In today's lecture, we will continue talking about K-Nearest Neighbors (KNN) and also have a discussion on the mathematical background for matrix calculus.

First we recap over the formula for KNN. Then we go over three examples where KNN can be used, and what are the different issues we come across when using this algorithm.

We then discuss data augmentation which is used to improve performance on test data. We then discuss the idea of time complexity and how it influences what algorithm we use.

1. Recap

As you may remember, to make a prediction for an input $x$, we find the K closest points in the training data and take their average, that is

$$ f(x)=\frac{1}{K}\sum_{n\in \mathrm{Neigh}_{K}(x)}{y^{(n)}}, $$

where $\mathrm{Neigh}_{k}(x)$ are the nearest neighbors of the input point $x$.
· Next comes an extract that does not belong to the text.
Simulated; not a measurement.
{"material": "amorphous SiO₂/largely crystalline HfO₂ with an oxide layer of Pa", "family": "dipole layers between amorphous silica and largely crystalline hafnia", "design": {"dopant": "Pa", "codopant": null, "share": 50}, "added_cations_1e14_per_cm2": {"Pa": 7.26}, "method": "Learned potentials made this structure. NEP89 quenched the two films, and PET-MAD relaxed them, and then, with every mass set to 25 u, melted the middle of the stack at 5000 K, held it at 3200 K for 4.5 ps, cooled it to 1400 K in 9 ps and then to 100 K, and relaxed it. r²SCAN at 500 eV (PAW, Γ point, dipole correction) then relaxed it for up to 12 steps, towards 0.12 eV/Å. Atoms tagged 0 stayed where the potentials put them, and those tagged 2 moved as one body. The undoped stacks' and crystalline oxides' values were calculated beforehand in the DFT code, with the same PAW files. A threshold shift is the vacuum step of a blank, which is the same stack with a layer of HfO₂, less this stack's.", "check_against_measurements": "This method missed its check: for six elements, differences between mean shifts were 0.32 V off, where 0.25 was allowed and predicting no change gives 0.44. That supports a large change's direction, and not its size. The other quantities are unchecked. No measured shift was compared for Pa.", "limits": "There is no silicon channel, gate metal or fixed charge, and the layer was put at the interface by hand. The potentials have no explicit long-range electrostatics. PET-MAD's energies favour large dipoles more than r²SCAN's do, so it probably exaggerates differences between layers. The slab's free faces can set its gap. The melt's height is fixed by an assumed volume for each oxide, which the added thickness mostly repeats.", "note": "This is one small glass. Its step scatters from glass to glass by 0.6 to 1.2 V, depending on the layer, so only the mean of many is a prediction. A state's shares are as the DFT code divides it among the atoms, and another division would give other shares.", "zero_of_the_shifts": "The blank only adds HfO₂ to HfO₂, which should shift nothing, yet its vacuum step lies 0.26 ± 0.05 V from that of the stack with no layer, for an unknown cause. So the zero of these shifts is unsure by about that much, and those from the blank were mostly more negative than the measured ones.", "threshold_shift_of_all_cells_V": {"mean": -0.263, "standard_error": 0.056, "cells": 127, "mean_from_the_stack_with_no_layer": 0.001}, "r2SCAN": {"vacuum_step_hafnia_less_silica_eV": -1.448, "slab_gap_eV": 1.177, "highest_filled_state_shares": {"O": 0.92, "Si": 0.07, "Hf": 0.0, "Pa": 0.01}, "lowest_empty_state_shares": {"O": 0.12, "Si": 0.0, "Hf": 0.01, "Pa": 0.87}, "threshold_shift_V": -0.013, "largest_force_left_eV_per_angstrom": 0.044, "dopants": {"Pa": {"effective_coordination_number": 6.03, "oxygen_bond_angstrom": 2.207, "share_of_its_oxygens_on_Si": 0.34, "share_of_its_oxygens_on_Hf": 0.49}}, "Si_O_Si_bridges": 41, "oxygens_on_one_Si": 13, "O_O_bonds": 0}, "structure_from_the_learned_potentials": {"cell_angstrom": [10.5, 10.5, 30.0], "elements": "O Si O O O O O O O O O O O Si Si Si O O Si Si O O O O Si Si O Si Si O Si O Si O O O O Si O Si Si O O O Si O O O O O Si O O O O O O O Si O Si O Si O O Si Si Si Si O O O Hf O O Hf Hf O O O O O O O O O O O O Hf O O O Hf O Hf O O O O O O Hf O Hf O O Hf Hf Hf O O Hf O O O Hf Hf O O O O Hf O Hf Hf O Hf O Hf O Hf O O Hf Hf O O O Hf O O O Hf O Pa O O O O O O O O O O O Pa O Pa O Pa Pa Pa O Pa O O O O O Pa", "tags": "0110011100010000110011011111000110010011100000101001011000011110001100111112112222211121222111121121222111221121222211221121212211222112221112121111111111111111111111111111", "positions_angstrom": [[9.02, 7.674, 6.183], [8.344, 7.445, 12.087], [2.439, 5.616, 10.707], [6.569, 7.898, 8.793], [5.704, 0.952, 7.835], [1.472, 6.875, 14.93], [5.703, 4.347, 11.975], [2.794, 1.482, 10.064], [7.184, 9.766, 6.245], [5.627, 4.313, 5.617], [6.888, 3.154, 7.502], [8.22, 3.992, 12.847], [9.786, 10.264, 6.143], [10.114, 6.482, 6.521], [3.222, 9.884, 6.463], [6.782, 3.162, 5.873], [8.356, 8.611, 13.107], [0.295, 6.14, 20.853], [4.653, 4.762, 6.883], [9.652, 3.538, 6.158], [5.042, 6.163, 10.18], [3.472, 8.154, 10.529], [3.261, 10.345, 8.015], [6.838, 1.729, 11.786], [5.438, 5.95, 11.867], [3.132, 6.749, 9.85], [1.556, 9.719, 10.069], [2.292, 8.999, 11.33], [9.175, 4.836, 8.78], [6.327, 1.685, 5.383], [5.993, 0.391, 6.311], [7.38, 9.998, 10.43], [3.69, 0.901, 11.314], [0.166, 2.249, 6.016], [3.303, 5.57, 6.458], [5.305, 7.892, 14.941], [5.41, 5.811, 7.849], [2.508, 6.942, 6.875], [4.99, 0.191, 10.681], [5.699, 2.83, 11.465], [7.83, 8.751, 9.519], [2.224, 7.022, 8.468], [3.272, 8.268, 6.383], [9.987, 6.098, 8.113], [8.67, 9.215, 6.674], [1.891, 0.118, 5.842], [8.648, 7.776, 10.484], [4.352, 3.371, 7.719], [5.583, 6.332, 18.883], [10.084, 5.055, 5.711], [0.534, 0.724, 6.545], [9.557, 4.407, 10.348], [1.067, 7.062, 6.164], [2.888, 10.28, 12.178], [0.364, 3.929, 17.28], [8.748, 9.251, 8.295], [8.274, 3.358, 5.302], [9.363, 3.619, 7.741], [5.638, 2.512, 8.308], [5.658, 2.876, 9.848], [6.403, 0.153, 11.527], [6.844, 6.687, 11.918], [9.481, 4.648, 12.008], [4.597, 10.316, 5.743], [0.81, 0.624, 8.175], [6.348, 6.304, 9.048], [7.488, 4.007, 14.343], [0.583, 7.895, 15.816], [2.168, 0.381, 9.065], [7.698, 5.417, 9.044], [6.082, 10.007, 12.948], [0.338, 4.156, 12.778], [0.268, 7.566, 19.335], [2.356, 3.814, 18.915], [7.39, 8.875, 20.924], [2.036, 0.768, 24.266], [9.015, 5.069, 20.582], [2.084, 8.907, 19.024], [3.785, 7.166, 24.697], [3.785, 9.973, 24.638], [7.284, 9.975, 24.646], [7.287, 1.917, 24.696], [3.786, 4.724, 24.643], [3.762, 2.246, 17.006], [7.239, 3.61, 21.072], [1.99, 6.342, 19.097], [9.026, 4.77, 22.69], [0.558, 7.086, 17.245], [9.035, 7.492, 22.882], [9.035, 0.77, 24.268], [5.534, 10.018, 22.684], [6.173, 3.03, 14.436], [3.794, 0.912, 20.751], [5.529, 10.261, 20.563], [0.245, 8.894, 20.98], [2.036, 6.018, 24.27], [9.038, 6.485, 19.104], [7.24, 6.14, 20.786], [9.025, 10.019, 22.684], [3.832, 6.168, 20.755], [7.284, 4.726, 24.651], [5.535, 4.77, 22.689], [5.537, 0.769, 24.27], [1.712, 4.317, 15.219], [5.546, 5.01, 20.549], [3.739, 8.889, 21.034], [3.786, 1.914, 24.696], [0.287, 3.355, 23.17], [2.073, 10.262, 20.527], [2.076, 4.982, 20.623], [2.033, 4.766, 22.688], [3.586, 6.98, 17.261], [3.788, 8.604, 23.167], [2.037, 2.24, 22.878], [5.536, 7.491, 22.884], [2.033, 10.015, 22.683], [7.267, 7.584, 19.232], [7.23, 2.342, 19.45], [0.284, 9.974, 24.636], [0.287, 7.166, 24.696], [8.864, 3.648, 19.114], [0.255, 0.895, 20.47], [0.286, 8.603, 23.166], [5.6, 1.137, 19.008], [7.286, 3.36, 23.173], [9.021, 10.245, 20.463], [7.287, 7.168, 24.698], [3.787, 3.355, 23.17], [0.371, 3.617, 20.895], [3.813, 7.614, 19.288], [0.288, 1.915, 24.695], [9.034, 6.02, 24.273], [5.538, 2.242, 22.884], [3.135, 4.132, 13.2], [3.934, 2.369, 19.234], [5.537, 6.019, 24.274], [9.036, 2.243, 22.882], [0.285, 4.724, 24.641], [5.487, 8.836, 19.16], [5.659, 9.827, 14.868], [3.811, 3.603, 21.006], [2.036, 7.489, 22.88], [4.182, 4.796, 15.956], [7.285, 8.609, 23.17], [9.452, 6.242, 12.315], [0.12, 2.76, 15.105], [1.274, 9.362, 16.035], [5.612, 3.658, 19.02], [7.328, 0.904, 20.869], [9.556, 8.355, 15.56], [4.204, 6.455, 12.733], [4.284, 0.826, 14.699], [9.558, 0.926, 14.819], [8.681, 3.511, 15.363], [2.236, 1.124, 18.842], [9.171, 9.02, 18.803], [1.562, 7.908, 12.25], [9.128, 10.224, 16.462], [7.168, 10.431, 16.022], [2.718, 0.347, 16.614], [4.294, 2.19, 12.098], [0.253, 2.473, 18.869], [2.061, 5.847, 12.908], [2.104, 5.376, 16.987], [1.913, 1.726, 14.887], [4.028, 2.941, 14.756], [0.33, 1.281, 17.02], [6.968, 5.433, 14.898], [8.737, 1.1, 18.702], [7.142, 7.623, 17.193], [4.323, 9.729, 16.64], [5.69, 6.451, 16.33]]}, "structure_after_r2SCAN": {"cell_angstrom": [10.5, 10.5, 30.0], "elements": "O Si O O O O O O O O O O O Si Si Si O O Si Si O O O O Si Si O Si Si O Si O Si O O O O Si O Si Si O O O Si O O O O O Si O O O O O O O Si O Si O Si O O Si Si Si Si O O O Hf O O Hf Hf O O O O O O O O O O O O Hf O O O Hf O Hf O O O O O O Hf O Hf O O Hf Hf Hf O O Hf O O O Hf Hf O O O O Hf O Hf Hf O Hf O Hf O Hf O O Hf Hf O O O Hf O O O Hf O Pa O O O O O O O O O O O Pa O Pa O Pa Pa Pa O Pa O O O O O Pa", "tags": "0110011100010000110011011111000110010011100000101001011000011110001100111112112222211121222111121121222111221121222211221121212211222112221112121111111111111111111111111111", "positions_angstrom": [[9.02, 7.674, 6.183], [8.436, 7.437, 12.067], [2.5, 5.622, 10.668], [6.569, 7.898, 8.793], [5.704, 0.952, 7.835], [1.839, 7.016, 14.779], [5.798, 4.338, 11.995], [2.863, 1.468, 10.05], [7.184, 9.766, 6.245], [5.627, 4.313, 5.617], [6.888, 3.154, 7.502], [8.341, 3.926, 12.689], [9.786, 10.264, 6.143], [10.114, 6.482, 6.521], [3.222, 9.884, 6.463], [6.782, 3.162, 5.873], [8.438, 8.598, 13.069], [0.698, 6.282, 20.581], [4.653, 4.762, 6.883], [9.652, 3.538, 6.158], [5.084, 6.152, 10.191], [3.533, 8.172, 10.466], [3.261, 10.345, 8.015], [6.987, 1.763, 11.647], [5.53, 5.947, 11.849], [3.172, 6.764, 9.81], [1.578, 9.731, 10.079], [2.359, 9.001, 11.299], [9.175, 4.836, 8.78], [6.327, 1.685, 5.383], [5.993, 0.391, 6.311], [7.486, 9.974, 10.415], [3.806, 0.879, 11.258], [0.166, 2.249, 6.016], [3.303, 5.57, 6.458], [5.61, 8.002, 14.817], [5.41, 5.811, 7.849], [2.508, 6.942, 6.875], [5.108, 0.201, 10.608], [5.813, 2.84, 11.42], [7.865, 8.709, 9.512], [2.224, 7.022, 8.468], [3.272, 8.268, 6.383], [9.987, 6.098, 8.113], [8.67, 9.215, 6.674], [1.891, 0.118, 5.842], [8.701, 7.718, 10.446], [4.352, 3.371, 7.719], [5.979, 6.458, 18.56], [10.084, 5.055, 5.711], [0.534, 0.724, 6.545], [9.644, 4.397, 10.298], [1.067, 7.062, 6.164], [3.016, 10.261, 12.132], [0.75, 3.997, 16.959], [8.748, 9.251, 8.295], [8.274, 3.358, 5.302], [9.363, 3.619, 7.741], [5.638, 2.512, 8.308], [5.661, 2.941, 9.829], [6.521, 0.185, 11.462], [6.937, 6.664, 11.894], [9.589, 4.645, 11.927], [4.597, 10.316, 5.743], [0.81, 0.624, 8.175], [6.348, 6.304, 9.048], [7.697, 3.977, 14.201], [0.884, 7.997, 15.622], [2.168, 0.381, 9.065], [7.698, 5.417, 9.044], [6.2, 10.127, 12.91], [0.438, 4.132, 12.716], [0.665, 7.705, 19.082], [2.702, 3.979, 18.613], [7.81, 9.018, 20.625], [2.449, 0.906, 23.955], [9.412, 5.205, 20.292], [2.463, 9.069, 18.716], [4.198, 7.304, 24.387], [4.198, 10.112, 24.328], [7.697, 10.113, 24.335], [7.7, 2.055, 24.386], [4.198, 4.862, 24.333], [4.034, 2.399, 16.769], [7.638, 3.755, 20.761], [2.389, 6.504, 18.826], [9.438, 4.909, 22.379], [0.9, 7.176, 17.034], [9.447, 7.63, 22.572], [9.448, 0.908, 23.958], [5.947, 10.157, 22.374], [6.425, 2.961, 14.336], [4.191, 1.059, 20.434], [5.927, 10.407, 20.259], [0.652, 9.041, 20.687], [2.449, 6.156, 23.96], [9.441, 6.621, 18.837], [7.629, 6.282, 20.488], [9.437, 10.157, 22.374], [4.245, 6.323, 20.448], [7.696, 4.864, 24.341], [5.947, 4.908, 22.378], [5.95, 0.907, 23.959], [1.948, 4.541, 14.919], [5.944, 5.149, 20.244], [4.129, 9.041, 20.716], [4.198, 2.052, 24.385], [0.699, 3.493, 22.86], [2.464, 10.408, 20.235], [2.483, 5.134, 20.329], [2.446, 4.904, 22.377], [3.968, 7.079, 16.988], [4.2, 8.742, 22.857], [2.449, 2.378, 22.568], [5.948, 7.629, 22.574], [2.446, 10.153, 22.372], [7.675, 7.718, 18.95], [7.628, 2.482, 19.155], [0.696, 10.112, 24.325], [0.699, 7.304, 24.385], [9.27, 3.792, 18.824], [0.647, 1.041, 20.214], [0.699, 8.741, 22.856], [5.997, 1.281, 18.707], [7.698, 3.498, 22.862], [9.416, 10.389, 20.181], [7.7, 7.306, 24.388], [4.199, 3.493, 22.859], [0.768, 3.762, 20.588], [4.199, 7.774, 18.986], [0.7, 2.053, 24.384], [9.447, 6.159, 23.963], [5.951, 2.38, 22.574], [3.292, 4.108, 12.985], [4.328, 2.516, 18.924], [5.949, 6.158, 23.963], [9.448, 2.381, 22.571], [0.697, 4.863, 24.331], [5.906, 8.958, 18.889], [5.937, 9.939, 14.836], [4.211, 3.753, 20.686], [2.448, 7.627, 22.57], [4.449, 4.893, 15.776], [7.698, 8.747, 22.86], [9.555, 6.219, 12.291], [0.398, 2.908, 14.879], [1.484, 9.496, 15.85], [6.006, 3.79, 18.716], [7.721, 1.053, 20.572], [9.855, 8.409, 15.363], [4.291, 6.461, 12.707], [4.501, 0.888, 14.655], [9.88, 1.052, 14.611], [8.938, 3.59, 15.2], [2.583, 1.276, 18.572], [9.574, 9.161, 18.509], [1.645, 7.89, 12.195], [9.497, 10.305, 16.224], [7.518, 10.556, 15.888], [2.988, 0.466, 16.401], [4.449, 2.136, 12.087], [0.631, 2.594, 18.617], [2.183, 5.821, 12.832], [2.463, 5.513, 16.732], [2.256, 1.922, 14.718], [4.274, 3.038, 14.543], [0.667, 1.398, 16.755], [7.15, 5.42, 14.675], [9.169, 1.246, 18.441], [7.537, 7.708, 16.917], [4.563, 9.806, 16.566], [6.041, 6.542, 16.138]]}, "run_times": ["melt and quench of 2 cells with the learned potential PET-MAD, 64 runs (172 atoms): 2,159 to 5,336 s each on 4 vCPUs (AMD EPYC, Intel Xeon).", "r²SCAN relaxation, 128 runs (172 atoms): 265 to 5,356 s each on 16 vCPUs (AMD EPYC, Intel Xeon).", "HSE06 single point, 4 runs (172 atoms): 489 to 1,378 s each on 16 vCPUs (AMD EPYC, Intel Xeon)."]}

Usually, we use a distance function to calculate the nearest neighbors of the new input. We can use Euclidean distance, but there are other distance functions too.

2. K-NN - Example 1

Imagine we have a set of data points, with a one-dimensional input, plotted on the x-axis, and a one-dimensional output plotted on the y-axis.

Below, we show some datapoints, along with the prediction function $f(x)$ for various values of $K$. The input values are plotted as dots, the output value is the regression line in black.

https://s3-us-west-2.amazonaws.com/secure.notion-static.com/da968d3a-a3a9-4bea-8af6-20113658bd95/knn_1d.svg

Now ask yourself, what value of $K$ do you think would generalize the best to new data? After conducting a breakout room discussion where students discussed among themselves what the ideal value of K would be and how to pick one, we did a poll to find the student consensus on its value. Most students agreed that a value of $11$ or $12$ would perform well on the test data.

Here are the actual results for test error, plotted against the different values of K.

https://s3-us-west-2.amazonaws.com/secure.notion-static.com/9d0dd3e5-4f7e-41b9-908d-4c1135898ef7/knn_test_err.svg

We see that only a $K=5$ is gives the best generalization performance. We can see from the above figures that the curve with $K=5$ looks rather ragged. This shows you that it's not easy to guess what will generalize best.

By the way, we do have pretty good techniques to find a good value of $K$ automatically. The simplest version is to just hold out a part of the data to see which value performs best. We'll talk about this in a few lectures.

Another issue worth pondering is whether we increase the training data, whether the optimal value of $K$ will change. Generally, the optimal $K$ will tend to get larger as we have more training data. Intuitively, when the number of data is small, the neighbors can be far away, so K-NN is "smoothing" over very large regions, which tends to cause underfitting. With more and more datapoints, the neighbors for any given value of $K$ tend to be closer. So it typically becomes beneficial to increase $K$ to better combat overfitting.

Another issue is what happens as the dimensionality of the data increases. The answer is that the performance of K-NN typically degrades as the number of dimensions increases, due the curse of dimensionality that we saw before. This means that as the dimension increases, more and more data tend to be necessary to get good predictions.